Re: Request for clarification on Canonical XML

On Monday 28 July 2003 13:53, Martin Duerst wrote:
> The current text is slightly problematic because it says 'without concern
> for its encoding' and then goes straight on to mention UTF-16. UTF-16
> indeed does not deal with octets, but it is still an encoding.

So your point is that the UTF-8 encoding can be restrictive because (1) one 
may not want to use any encoding (what you mean by "abstract modeling"?) or 
(2) one may want to use a different encoding. 

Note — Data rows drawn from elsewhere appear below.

Simulation summary

Ni4Al [I4/m], (001) surface, 5.3 Å film
functional: hybrid DFT (HSE06)
N(E) within ~0.2 eV of EF: 0.398 states/eV per atom

SrPdSb [P-6m2], (11-20) surface, 6.8 Å film
functional: DFT (PBEsol)
N(E) within ~0.2 eV of EF: 0.845 states/eV per atom

Hf1 Ru1 Sb1 (110) [F-43m], film thickness 17.7 Å
functional: hybrid DFT (HSE06)
calculated band gap: 0.00 eV

B2 Cu1 Ir5 Mg2 [P4/mbm], Ir-site Zn (ZnIr) (4-fold site), 1 in every 20 substituted
functional: DFT (r2SCAN)
remark: doubtful
energy of substitution: 0.89 eV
When tetragonal BiOI (P4/nmm) is calculated with r2SCAN+rVV10, the mean atomic volume is 25 Å³/atom. When it is measured, the volume is 24.16 Å³/atom (diffraction). When AuCuAl4 (Cccm) (-2.4% uniaxial strain along [100]) is calculated with EAM (force field) (remark: doubtful: it relaxed to a cell whose proportions differ from the given one's by over 8%), the mean atomic volume is 17 Å³/atom. We ran PBEsol on a two-dimensional structure of NbWSe3S (+1.6% biaxial strain in its plane) and found that its ⟨d_NN⟩ is 2.489 Å, its thickness t measured between outermost atomic centres is 3.364 Å, its distance from sulfur to the closest atom in its first coordination shell is 2.413 Å and its maximum first-shell S–neighbour separation r_max is 2.462 Å. When PbZn2 (P6_3/mmc) is calculated with PBEsol, the mean atomic volume is 19 Å³/atom. We ran PBE0@PBE on chalcopyrite magnesium silicon nitride and found that its calculated band gap is 5.4 eV. In the lab, MgSiN2 (Pna21) shows a band gap of 5.6 eV (X-ray emission and absorption). We ran PBE on Sr2HfTiO6 (I4/m) (on the lattice of Sr2HfZrO6) and found that its ⟨d_NN⟩ is 2.181 Å and its mean bond length between the Ti site and its 6 nearest neighbours is 2.029 Å. When wurtzite SiGe (P63mc) (-0.75% uniaxial strain along [1-100]) is calculated with PET-MAD-S 1.6 (machine-learned potential), the energy relative to the unstrained structure is 0.531 meV per atom and the uniaxial stress σ (positive in tension) is -1.019 GPa. We ran PBEsol on CoAgCu2 (C2/m) (+2% biaxial strain in the (001) plane) and found that its net spin moment is 0.4 μB per atom. We ran HSE03 on rock-salt lead selenide (Fm-3m) and found that its calculated band gap is 0.5 eV. In the lab, PbSe (Fm-3m) shows a band gap of 0.27 eV (cubic, 300 K). We ran r2SCAN on Au4PbSnP4 (Amm2) (at 2 GPa) and found that its mean atomic volume is 20 Å³/atom. We ran PBEsol on Ge2Sb2SeTe4 (Cm) (-4.5% biaxial strain in the (010) plane, other dimensions held) and found that its calculated band gap is 0.0 eV. Measurements on Ge2Sb2SeTe4 (alloy, R-3m) find a band gap of 0.59 eV (film, FTIR reflectance and ellipsometry). We ran PW91 on ZrNbCN (P4mm) (+1.5% uniaxial strain along [001]) and found that its near-Fermi-level density of states (DOS, window half-width ≈ 0.4 eV) is 0.391 states/eV per atom.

Simulation summary

Task: estimate the HSE06 result for PuAcBa2O6 (P2_1/c).
Answer: calculated minimum vertical gap between the valence and conduction bands 3.27 eV

Q: What does HSE06 give for SmMo2O7F (P2/c) (remark: 4f levels left out)?
A: The calculated minimum vertical gap between the valence and conduction bands is 4.64 eV.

Crystal	Symmetry	Case	Functional	Remark	Result
φ-AgIn2	I4/mcm, #140	-	SG4	doubtful	electronic density of states near the Fermi level (within about 0.4 eV) 0.356 states/eV per atom
HfWN	P3m1	-	r2SCAN meta-GGA	-	electronic density of states near the Fermi level (within about 0.4 eV) 0.357 states/eV per atom
Au4CuGa2	Pbam	-	vdW-DF-cx	-	electronic density of states near the Fermi level (within about 0.4 eV) 0.293 states/eV per atom
ordered Ta0.5Nb0.5Zn	P4mm, #99	-	optB88-vdW	-	electronic density of states near the Fermi level (within about 0.4 eV) 0.823 states/eV per atom; ΔE_mix vs. P4/nmm TaZn and P4/nmm NbZn -0.468 meV per atom
(11-20)-oriented Li2YO6I surface	R-3, #148	film thickness 10.3 Å	HSE06 hybrid DFT	-	⟨dNN⟩ 1.880 angstrom; film thickness (nucleus to nucleus) 9.542 angstrom; shortest interatomic distance 1.770 angstrom
(101)-oriented Sr3Au2Sn surface	P4/mmm, #123	film thickness 7.2 Å	DFT (PBEsol)	-	electronic density of states near the Fermi level (within about 0.2 eV) 0.441 states/eV per atom
Fe6PdNi5	Cmmm, #65	-	HSE12s	doubtful: the cells may be in different spin or electronic states, so their differences needn't come from the stated change	degree of spin polarisation around EF -51.24 %; maximum atom-resolved spin moment 3.461 Bohr magnetons
Rb6AlSb3	P2_1/m, #11	neutral antimony vacancy (8-fold site), 40 atoms per supercell	r2SCAN meta-GGA	-	total spin moment per cell 1 Bohr magnetons; maximum atom-resolved spin moment 0.182 Bohr magnetons
MnPd2Ga	-	(100) slab, t_film ≈ 8 Å, surface ∥ parent {110}_tet, Al replacing the outermost Ga	DFT (PBEsol)	-	maximum atom-resolved spin moment 4.211 Bohr magnetons
CsRbCdPb	Ama2, #40	-	TPSS	doubtful: it includes the strain energy of another functional's geometry	ΔE_mix vs. Cmcm Cs2CdPb and Cmcm Rb2CdPb 1.986 meV per atom
NbRhCo2	P4/mmm, #123	substitutional iron on the rhodium site, substituted fraction x = 1/8	r2SCAN meta-GGA	doubtful: the cells may differ in a second way, such as a distortion that only some of them made, so their differences needn't come from the stated change	electronic density of states near the Fermi level (within about 0.4 eV) 0.671 states/eV per atom
YAl4Sn	F-43m, #216	neutral tin vacancy, 48-site supercell, all Δμ = 0 relative to the elemental phases	HSE06 hybrid DFT	doubtful: it includes the strain energy of another functional's geometry	formation energy 1.0 eV
AgAlSe2O8	C2/m	Ta substituting for Se, 1 in 8	r2SCAN+D3(BJ)	-	total spin moment per cell 1 Bohr magnetons; maximum atom-resolved spin moment 0.372 Bohr magnetons
LaYZnAl	F-43m	neutral La vacancy, 32-atom cell	DFT-LDA	-	electronic density of states near the Fermi level (within about 0.4 eV) 0.793 states/eV per atom
HfPTe	C2/m, #12	neutral hafnium vacancy, 30-site supercell, all Δμ = 0 relative to the elemental phases	r2SCAN+SOC	doubtful: it includes the strain energy of another functional's geometry	formation energy 4.9 eV
BiNbO4	P-1	Ru substituting for Nb (site 1 of 2), 1 in 4	BEEF-vdW	-	total spin moment per cell 3 Bohr magnetons; maximum atom-resolved spin moment 1.829 Bohr magnetons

> Also, this version of the text doesn't mention abstract modeling anymore.
> It might also be better to replace 'may require' with 'may be better
> served with'.

I tweaked it to "might want" so as to avoid the "MAY", but be terse and not 
presume to tell them what they are better served with. <smile/> Ok, how 
about.

[[[
Note: Canonical XML is an octet sequence resulting from characters, from the 
UCS character domain, encoded in UTF-8. Creating a deterministic octet 
sequence is necessary for XML Signature and other applications. However, 
some applications might want a canonical form of XML in a different 
encoding, or one that is simply a sequence of characters, without concern 
for its encoding. For example, it may be appropriate to choose UTF-16 
rather than UTF-8 as the encoding of an API in a programming language using 
UTF-16 to represent Unicode strings, such as Java or Python. Or, one might 
want to abstractly describe an XML document as an Infoset that includes 
sequences of characters. In such cases, applications are not prohibited 
from defining and using a canonical character sequence that corresponds to 
the characters of a Canonical XML instance.
]]]

Received on Monday, 28 July 2003 16:39:03 UTC